* **TASK TO CARRY OUT**: Your answer should consist only of the lines below from the one with "bond 1.64 Å |" through the one with "TS 2.72 e |", copied exactly.

* **SUPPLIED DATA**:
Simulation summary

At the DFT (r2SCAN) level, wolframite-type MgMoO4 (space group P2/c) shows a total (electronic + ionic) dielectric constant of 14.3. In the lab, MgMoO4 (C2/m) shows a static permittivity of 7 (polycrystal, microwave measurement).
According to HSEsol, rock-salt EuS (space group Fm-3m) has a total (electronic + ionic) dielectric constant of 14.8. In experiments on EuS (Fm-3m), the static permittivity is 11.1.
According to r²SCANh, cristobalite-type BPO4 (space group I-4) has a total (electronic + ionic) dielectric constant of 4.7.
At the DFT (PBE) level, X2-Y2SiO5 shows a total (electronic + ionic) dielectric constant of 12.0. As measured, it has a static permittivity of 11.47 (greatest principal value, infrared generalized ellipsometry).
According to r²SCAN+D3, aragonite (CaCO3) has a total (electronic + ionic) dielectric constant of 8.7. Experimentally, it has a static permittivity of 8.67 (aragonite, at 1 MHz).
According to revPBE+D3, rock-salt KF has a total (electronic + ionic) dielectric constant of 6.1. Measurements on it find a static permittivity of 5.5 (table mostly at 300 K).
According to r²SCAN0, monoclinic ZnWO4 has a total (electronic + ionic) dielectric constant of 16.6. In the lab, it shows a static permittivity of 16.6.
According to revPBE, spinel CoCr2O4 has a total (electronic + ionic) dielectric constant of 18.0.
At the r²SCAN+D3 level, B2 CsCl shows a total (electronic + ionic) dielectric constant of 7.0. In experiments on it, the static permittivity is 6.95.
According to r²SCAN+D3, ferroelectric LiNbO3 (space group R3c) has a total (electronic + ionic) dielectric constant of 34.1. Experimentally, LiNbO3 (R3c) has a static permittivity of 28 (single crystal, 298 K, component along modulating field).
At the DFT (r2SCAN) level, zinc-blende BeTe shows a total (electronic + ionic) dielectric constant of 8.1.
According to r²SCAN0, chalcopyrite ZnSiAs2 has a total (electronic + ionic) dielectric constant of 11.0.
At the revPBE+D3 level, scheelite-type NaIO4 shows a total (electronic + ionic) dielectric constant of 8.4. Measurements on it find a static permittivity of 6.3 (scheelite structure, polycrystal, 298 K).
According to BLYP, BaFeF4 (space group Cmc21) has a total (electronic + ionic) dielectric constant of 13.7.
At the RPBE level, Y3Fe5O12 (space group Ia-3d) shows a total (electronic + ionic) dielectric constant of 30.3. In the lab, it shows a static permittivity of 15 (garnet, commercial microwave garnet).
* * *
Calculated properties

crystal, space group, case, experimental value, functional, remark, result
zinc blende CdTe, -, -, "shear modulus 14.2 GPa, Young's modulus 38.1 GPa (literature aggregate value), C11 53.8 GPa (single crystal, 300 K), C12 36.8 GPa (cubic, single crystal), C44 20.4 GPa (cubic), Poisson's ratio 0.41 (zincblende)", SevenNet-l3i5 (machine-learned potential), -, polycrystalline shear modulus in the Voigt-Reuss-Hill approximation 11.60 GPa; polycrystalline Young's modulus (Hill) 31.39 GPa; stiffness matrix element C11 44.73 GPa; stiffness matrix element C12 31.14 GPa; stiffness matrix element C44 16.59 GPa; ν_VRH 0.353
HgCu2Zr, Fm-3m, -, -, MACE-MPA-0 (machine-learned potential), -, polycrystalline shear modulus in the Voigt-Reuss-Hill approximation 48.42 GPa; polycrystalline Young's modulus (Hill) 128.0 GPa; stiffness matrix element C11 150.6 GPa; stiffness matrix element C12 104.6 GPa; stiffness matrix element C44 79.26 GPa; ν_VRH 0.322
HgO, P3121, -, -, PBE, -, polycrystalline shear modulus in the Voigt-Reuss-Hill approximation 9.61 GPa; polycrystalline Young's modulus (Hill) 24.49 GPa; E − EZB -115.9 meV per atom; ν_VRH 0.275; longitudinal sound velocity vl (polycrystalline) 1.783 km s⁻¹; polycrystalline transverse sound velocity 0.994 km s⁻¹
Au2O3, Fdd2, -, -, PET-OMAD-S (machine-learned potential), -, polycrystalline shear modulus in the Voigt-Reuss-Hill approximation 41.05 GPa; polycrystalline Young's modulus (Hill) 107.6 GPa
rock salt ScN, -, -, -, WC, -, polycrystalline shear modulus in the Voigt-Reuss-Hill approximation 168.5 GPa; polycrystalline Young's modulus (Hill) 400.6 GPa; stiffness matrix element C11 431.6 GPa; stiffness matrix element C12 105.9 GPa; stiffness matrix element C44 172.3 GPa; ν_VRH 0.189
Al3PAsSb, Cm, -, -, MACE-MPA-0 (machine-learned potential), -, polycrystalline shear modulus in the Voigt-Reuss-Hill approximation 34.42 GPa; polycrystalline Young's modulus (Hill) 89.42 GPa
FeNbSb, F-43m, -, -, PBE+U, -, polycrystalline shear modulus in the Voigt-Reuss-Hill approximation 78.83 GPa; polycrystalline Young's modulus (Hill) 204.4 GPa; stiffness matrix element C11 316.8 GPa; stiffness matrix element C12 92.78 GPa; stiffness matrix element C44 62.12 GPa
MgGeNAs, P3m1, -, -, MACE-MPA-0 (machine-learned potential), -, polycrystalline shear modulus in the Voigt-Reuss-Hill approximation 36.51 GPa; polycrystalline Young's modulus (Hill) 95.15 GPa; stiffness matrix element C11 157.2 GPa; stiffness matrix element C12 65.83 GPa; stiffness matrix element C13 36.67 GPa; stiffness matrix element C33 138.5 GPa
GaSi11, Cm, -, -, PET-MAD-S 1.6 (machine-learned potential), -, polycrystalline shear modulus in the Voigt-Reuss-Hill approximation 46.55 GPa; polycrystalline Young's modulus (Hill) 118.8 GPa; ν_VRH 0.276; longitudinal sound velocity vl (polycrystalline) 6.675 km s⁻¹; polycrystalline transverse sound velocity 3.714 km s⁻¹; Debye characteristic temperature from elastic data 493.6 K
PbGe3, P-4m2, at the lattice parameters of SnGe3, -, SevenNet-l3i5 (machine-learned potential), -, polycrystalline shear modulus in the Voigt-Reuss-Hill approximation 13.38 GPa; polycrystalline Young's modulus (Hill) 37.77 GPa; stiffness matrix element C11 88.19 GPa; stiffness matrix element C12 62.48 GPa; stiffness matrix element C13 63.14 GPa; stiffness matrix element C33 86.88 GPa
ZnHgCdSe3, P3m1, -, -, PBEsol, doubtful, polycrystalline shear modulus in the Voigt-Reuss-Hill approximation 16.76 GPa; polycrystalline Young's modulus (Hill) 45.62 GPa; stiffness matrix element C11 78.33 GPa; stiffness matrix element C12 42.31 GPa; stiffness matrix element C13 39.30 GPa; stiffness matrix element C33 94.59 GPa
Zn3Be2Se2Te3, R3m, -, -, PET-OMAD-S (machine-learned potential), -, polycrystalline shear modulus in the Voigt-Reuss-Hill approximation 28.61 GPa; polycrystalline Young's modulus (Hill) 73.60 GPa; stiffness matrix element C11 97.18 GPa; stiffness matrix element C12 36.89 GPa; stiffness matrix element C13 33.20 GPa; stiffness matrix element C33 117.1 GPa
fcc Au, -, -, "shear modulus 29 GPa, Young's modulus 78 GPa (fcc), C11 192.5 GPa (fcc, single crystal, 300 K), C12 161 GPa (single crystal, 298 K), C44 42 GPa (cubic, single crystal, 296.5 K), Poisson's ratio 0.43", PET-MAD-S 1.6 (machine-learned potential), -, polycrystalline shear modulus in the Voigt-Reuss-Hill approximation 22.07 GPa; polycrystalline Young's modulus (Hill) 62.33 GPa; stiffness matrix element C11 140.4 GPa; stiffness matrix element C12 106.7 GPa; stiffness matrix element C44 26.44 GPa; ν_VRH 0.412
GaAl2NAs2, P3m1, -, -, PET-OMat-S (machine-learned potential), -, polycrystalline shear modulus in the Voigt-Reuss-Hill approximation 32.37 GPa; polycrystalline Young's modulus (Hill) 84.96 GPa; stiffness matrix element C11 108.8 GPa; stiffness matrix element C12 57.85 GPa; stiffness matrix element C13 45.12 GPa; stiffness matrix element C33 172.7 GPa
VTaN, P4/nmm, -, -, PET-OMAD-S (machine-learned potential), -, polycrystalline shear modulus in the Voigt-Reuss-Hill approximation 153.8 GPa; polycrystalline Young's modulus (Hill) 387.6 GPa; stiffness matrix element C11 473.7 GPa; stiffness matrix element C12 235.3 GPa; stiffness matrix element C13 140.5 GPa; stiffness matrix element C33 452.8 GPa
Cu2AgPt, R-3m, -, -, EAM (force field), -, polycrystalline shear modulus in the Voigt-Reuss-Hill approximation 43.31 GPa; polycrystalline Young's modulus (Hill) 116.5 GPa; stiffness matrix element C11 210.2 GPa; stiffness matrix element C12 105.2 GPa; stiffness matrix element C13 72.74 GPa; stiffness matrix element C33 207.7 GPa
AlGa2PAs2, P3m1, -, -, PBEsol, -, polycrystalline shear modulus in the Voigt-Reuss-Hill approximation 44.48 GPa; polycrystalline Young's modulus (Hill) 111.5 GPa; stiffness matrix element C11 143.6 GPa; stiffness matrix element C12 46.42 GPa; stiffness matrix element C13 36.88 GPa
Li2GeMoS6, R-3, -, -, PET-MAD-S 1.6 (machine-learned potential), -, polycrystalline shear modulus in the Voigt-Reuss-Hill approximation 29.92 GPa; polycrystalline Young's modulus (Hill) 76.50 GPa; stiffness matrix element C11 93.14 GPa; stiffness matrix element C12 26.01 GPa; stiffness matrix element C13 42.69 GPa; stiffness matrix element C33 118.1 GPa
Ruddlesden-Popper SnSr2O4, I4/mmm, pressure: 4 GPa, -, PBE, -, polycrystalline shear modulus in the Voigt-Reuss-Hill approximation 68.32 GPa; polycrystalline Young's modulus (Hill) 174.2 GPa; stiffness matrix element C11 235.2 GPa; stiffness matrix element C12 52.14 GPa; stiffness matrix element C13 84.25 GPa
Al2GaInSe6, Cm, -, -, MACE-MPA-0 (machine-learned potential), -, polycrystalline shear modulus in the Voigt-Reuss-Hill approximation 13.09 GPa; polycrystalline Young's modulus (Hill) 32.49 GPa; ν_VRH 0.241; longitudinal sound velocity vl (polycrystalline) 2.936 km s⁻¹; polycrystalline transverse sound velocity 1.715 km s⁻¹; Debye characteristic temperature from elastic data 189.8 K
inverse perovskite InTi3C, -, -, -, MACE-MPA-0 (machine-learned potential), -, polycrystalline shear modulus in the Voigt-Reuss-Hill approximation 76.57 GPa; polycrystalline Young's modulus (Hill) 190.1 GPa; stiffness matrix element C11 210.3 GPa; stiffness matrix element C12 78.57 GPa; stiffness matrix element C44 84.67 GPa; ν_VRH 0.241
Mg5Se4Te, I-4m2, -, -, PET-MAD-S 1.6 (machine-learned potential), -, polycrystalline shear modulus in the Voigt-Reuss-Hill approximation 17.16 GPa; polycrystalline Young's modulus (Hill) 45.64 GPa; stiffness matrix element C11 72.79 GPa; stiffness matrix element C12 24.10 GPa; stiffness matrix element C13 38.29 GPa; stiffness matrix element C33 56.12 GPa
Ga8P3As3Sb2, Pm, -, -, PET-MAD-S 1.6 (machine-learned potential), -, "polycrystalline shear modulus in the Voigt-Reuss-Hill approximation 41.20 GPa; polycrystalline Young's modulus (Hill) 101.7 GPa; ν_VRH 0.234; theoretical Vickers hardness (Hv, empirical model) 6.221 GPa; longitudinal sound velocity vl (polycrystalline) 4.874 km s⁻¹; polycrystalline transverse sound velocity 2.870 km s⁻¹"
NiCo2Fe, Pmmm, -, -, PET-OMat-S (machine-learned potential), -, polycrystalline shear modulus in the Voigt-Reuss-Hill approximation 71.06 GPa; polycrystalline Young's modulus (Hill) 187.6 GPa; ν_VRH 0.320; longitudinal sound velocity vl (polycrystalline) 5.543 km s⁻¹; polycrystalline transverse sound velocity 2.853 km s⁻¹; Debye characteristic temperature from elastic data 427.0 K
...
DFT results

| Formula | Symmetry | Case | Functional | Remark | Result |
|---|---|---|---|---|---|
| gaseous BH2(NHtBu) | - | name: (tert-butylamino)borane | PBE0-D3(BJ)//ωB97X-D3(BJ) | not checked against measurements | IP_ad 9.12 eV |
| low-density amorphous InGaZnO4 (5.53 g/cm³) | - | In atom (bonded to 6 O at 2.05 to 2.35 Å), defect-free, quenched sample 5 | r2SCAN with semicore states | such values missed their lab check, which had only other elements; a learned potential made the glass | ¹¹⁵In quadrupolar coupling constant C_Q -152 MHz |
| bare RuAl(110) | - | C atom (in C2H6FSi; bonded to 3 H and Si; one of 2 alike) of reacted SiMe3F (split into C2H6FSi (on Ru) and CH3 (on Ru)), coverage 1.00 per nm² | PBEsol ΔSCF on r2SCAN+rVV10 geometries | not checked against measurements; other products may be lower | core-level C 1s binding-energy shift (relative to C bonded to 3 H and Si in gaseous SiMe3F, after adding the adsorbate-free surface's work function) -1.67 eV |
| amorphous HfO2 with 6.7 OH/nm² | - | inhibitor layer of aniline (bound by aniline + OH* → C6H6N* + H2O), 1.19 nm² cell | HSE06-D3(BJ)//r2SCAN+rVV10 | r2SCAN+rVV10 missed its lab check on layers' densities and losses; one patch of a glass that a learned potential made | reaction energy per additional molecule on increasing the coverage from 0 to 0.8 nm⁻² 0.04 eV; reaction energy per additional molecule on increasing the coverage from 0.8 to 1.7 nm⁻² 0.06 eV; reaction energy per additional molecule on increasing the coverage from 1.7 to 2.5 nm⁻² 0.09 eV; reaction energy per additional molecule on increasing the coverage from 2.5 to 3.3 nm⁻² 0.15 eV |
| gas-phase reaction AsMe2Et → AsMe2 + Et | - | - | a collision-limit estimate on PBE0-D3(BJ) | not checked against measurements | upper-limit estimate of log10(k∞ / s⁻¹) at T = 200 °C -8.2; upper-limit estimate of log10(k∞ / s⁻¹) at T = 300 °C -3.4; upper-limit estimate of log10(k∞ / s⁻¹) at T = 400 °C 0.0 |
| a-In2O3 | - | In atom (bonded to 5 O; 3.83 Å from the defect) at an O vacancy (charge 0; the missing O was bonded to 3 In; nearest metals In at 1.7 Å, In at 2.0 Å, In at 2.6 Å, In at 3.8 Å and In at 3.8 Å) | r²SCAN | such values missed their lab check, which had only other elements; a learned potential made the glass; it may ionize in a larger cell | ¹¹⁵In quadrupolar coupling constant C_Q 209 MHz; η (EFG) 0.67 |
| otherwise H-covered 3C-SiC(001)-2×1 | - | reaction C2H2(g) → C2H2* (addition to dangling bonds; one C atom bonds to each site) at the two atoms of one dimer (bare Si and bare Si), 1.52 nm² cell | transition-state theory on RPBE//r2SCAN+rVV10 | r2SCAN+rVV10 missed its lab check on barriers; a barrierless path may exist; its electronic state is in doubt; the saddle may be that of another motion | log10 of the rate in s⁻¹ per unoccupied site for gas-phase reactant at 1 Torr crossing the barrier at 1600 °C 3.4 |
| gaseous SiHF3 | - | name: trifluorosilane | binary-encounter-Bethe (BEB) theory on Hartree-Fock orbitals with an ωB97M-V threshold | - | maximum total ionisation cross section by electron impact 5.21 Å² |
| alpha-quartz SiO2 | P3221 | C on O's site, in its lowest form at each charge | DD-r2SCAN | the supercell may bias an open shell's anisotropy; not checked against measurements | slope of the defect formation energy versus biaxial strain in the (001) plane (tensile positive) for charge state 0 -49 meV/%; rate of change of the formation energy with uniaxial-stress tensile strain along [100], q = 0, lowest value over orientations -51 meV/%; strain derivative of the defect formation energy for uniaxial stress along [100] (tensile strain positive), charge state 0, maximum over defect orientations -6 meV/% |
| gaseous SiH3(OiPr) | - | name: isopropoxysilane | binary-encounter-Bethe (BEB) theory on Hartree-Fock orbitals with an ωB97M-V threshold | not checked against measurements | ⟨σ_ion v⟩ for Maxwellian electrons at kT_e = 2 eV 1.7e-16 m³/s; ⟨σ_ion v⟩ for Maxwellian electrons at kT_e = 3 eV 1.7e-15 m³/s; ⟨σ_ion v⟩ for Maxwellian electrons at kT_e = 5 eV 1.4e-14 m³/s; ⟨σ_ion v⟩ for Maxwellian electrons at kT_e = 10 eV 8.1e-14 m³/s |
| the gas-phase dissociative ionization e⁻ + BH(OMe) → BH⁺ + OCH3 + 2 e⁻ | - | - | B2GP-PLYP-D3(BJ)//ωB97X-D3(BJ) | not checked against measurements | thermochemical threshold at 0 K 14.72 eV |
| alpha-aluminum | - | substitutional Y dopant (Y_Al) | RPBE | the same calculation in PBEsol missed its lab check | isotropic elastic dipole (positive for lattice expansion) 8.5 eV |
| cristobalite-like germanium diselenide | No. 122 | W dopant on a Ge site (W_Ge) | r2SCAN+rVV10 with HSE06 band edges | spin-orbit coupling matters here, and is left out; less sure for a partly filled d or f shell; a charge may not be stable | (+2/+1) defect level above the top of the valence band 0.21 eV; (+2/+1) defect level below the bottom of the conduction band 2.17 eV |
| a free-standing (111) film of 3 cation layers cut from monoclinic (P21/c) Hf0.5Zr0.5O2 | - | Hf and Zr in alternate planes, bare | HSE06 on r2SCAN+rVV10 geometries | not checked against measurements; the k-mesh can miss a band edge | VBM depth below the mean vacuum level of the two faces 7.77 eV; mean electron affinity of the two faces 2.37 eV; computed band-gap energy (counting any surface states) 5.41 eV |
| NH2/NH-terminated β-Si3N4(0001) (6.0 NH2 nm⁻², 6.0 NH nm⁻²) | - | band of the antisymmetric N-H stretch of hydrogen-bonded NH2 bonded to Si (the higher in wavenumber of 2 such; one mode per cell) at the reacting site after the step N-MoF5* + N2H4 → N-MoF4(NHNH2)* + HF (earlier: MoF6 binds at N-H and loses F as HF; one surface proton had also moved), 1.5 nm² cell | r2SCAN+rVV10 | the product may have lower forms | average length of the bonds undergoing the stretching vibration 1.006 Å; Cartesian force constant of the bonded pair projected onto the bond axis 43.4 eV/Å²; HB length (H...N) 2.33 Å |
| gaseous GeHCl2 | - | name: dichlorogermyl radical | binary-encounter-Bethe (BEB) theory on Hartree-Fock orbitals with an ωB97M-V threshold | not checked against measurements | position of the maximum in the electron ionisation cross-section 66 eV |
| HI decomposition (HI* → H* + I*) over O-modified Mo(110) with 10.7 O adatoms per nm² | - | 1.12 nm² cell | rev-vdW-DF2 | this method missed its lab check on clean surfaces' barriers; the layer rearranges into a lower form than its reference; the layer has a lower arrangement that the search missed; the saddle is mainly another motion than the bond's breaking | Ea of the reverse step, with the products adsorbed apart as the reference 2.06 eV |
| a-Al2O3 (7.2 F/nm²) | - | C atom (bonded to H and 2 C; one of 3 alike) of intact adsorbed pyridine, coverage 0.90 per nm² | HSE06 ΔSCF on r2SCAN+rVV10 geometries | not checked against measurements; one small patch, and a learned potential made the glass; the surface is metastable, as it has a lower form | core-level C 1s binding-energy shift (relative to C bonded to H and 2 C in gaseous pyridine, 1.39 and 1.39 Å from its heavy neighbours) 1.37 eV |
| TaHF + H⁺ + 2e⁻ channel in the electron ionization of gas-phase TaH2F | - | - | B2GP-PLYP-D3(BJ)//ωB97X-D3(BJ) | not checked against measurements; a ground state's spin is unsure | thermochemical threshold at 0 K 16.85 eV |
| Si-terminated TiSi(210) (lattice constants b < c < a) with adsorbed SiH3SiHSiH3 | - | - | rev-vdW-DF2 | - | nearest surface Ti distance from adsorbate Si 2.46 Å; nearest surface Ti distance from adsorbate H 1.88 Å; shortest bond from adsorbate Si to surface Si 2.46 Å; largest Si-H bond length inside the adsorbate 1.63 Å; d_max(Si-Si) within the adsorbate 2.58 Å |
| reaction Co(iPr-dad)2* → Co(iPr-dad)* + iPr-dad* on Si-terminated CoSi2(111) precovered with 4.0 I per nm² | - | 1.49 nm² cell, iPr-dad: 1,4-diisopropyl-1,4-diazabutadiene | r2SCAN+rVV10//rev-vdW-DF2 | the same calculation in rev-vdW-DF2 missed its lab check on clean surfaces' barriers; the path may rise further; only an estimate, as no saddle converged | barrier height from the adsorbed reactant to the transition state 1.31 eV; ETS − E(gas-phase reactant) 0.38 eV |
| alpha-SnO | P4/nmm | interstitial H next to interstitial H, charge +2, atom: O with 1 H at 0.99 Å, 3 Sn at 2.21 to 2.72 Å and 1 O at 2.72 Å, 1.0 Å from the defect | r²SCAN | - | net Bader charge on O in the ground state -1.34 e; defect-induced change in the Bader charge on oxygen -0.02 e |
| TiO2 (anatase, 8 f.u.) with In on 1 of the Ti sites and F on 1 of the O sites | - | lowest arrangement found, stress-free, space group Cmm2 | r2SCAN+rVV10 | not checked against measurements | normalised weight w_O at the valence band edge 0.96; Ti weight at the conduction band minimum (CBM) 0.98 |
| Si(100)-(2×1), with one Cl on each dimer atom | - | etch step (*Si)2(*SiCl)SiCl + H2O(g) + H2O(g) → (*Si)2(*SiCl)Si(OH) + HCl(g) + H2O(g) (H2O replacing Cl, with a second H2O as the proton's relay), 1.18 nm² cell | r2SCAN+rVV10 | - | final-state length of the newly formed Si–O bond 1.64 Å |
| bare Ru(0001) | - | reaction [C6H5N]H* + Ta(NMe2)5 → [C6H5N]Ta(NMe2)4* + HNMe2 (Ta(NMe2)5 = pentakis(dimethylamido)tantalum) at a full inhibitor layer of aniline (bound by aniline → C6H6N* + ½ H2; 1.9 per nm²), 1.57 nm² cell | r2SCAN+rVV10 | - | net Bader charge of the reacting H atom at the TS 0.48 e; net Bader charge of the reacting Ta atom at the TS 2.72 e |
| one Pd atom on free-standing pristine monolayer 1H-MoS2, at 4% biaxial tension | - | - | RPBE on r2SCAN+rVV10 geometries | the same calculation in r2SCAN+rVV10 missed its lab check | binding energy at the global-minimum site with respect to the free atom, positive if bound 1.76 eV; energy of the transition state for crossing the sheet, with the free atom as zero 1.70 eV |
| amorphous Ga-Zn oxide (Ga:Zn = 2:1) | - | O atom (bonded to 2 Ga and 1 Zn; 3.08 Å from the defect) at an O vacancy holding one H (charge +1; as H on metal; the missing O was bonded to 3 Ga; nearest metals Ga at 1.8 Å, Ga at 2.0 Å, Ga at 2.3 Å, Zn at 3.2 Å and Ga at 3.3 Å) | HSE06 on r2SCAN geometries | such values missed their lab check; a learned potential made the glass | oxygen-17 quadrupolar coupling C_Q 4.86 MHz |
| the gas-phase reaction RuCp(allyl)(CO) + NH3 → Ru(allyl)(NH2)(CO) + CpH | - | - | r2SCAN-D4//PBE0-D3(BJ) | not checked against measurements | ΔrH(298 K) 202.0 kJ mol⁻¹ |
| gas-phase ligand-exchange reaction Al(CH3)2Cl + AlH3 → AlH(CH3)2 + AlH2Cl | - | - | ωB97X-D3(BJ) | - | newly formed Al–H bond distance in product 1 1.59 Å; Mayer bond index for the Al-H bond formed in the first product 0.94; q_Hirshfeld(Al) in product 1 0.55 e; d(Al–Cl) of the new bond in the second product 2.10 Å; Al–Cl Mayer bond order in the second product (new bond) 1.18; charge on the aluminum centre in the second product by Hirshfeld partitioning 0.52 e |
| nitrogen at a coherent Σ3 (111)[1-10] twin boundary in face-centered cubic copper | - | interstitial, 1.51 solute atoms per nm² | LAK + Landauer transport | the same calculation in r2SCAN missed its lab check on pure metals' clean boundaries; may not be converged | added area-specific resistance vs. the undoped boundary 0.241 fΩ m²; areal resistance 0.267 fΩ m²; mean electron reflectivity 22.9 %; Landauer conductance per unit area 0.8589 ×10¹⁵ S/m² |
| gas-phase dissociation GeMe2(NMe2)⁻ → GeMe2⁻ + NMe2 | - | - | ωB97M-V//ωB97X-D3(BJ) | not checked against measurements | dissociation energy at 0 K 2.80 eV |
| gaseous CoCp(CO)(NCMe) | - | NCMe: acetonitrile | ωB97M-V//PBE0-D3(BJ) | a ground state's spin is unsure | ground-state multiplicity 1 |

* **OUTPUT BELOW**:
| Si(100)-(2×1), with one Cl on each dimer atom | - | etch step (*Si)2(*SiCl)SiCl + H2O(g) + H2O(g) → (*Si)2(*SiCl)Si(OH) + HCl(g) + H2O(g) (H2O replacing Cl, with a second H2O as the proton's relay), 1.18 nm² cell | r2SCAN+rVV10 | - | final-state length of the newly formed Si–O bond 1.64 Å |
| bare Ru(0001) | - | reaction [C6H5N]H* + Ta(NMe2)5 → [C6H5N]Ta(NMe2)4* + HNMe2 (Ta(NMe2)5 = pentakis(dimethylamido)tantalum) at a full inhibitor layer of aniline (bound by aniline → C6H6N* + ½ H2; 1.9 per nm²), 1.57 nm² cell | r2SCAN+rVV10 | - | net Bader charge of the reacting H atom at the TS 0.48 e; net Bader charge of the reacting Ta atom at the TS 2.72 e |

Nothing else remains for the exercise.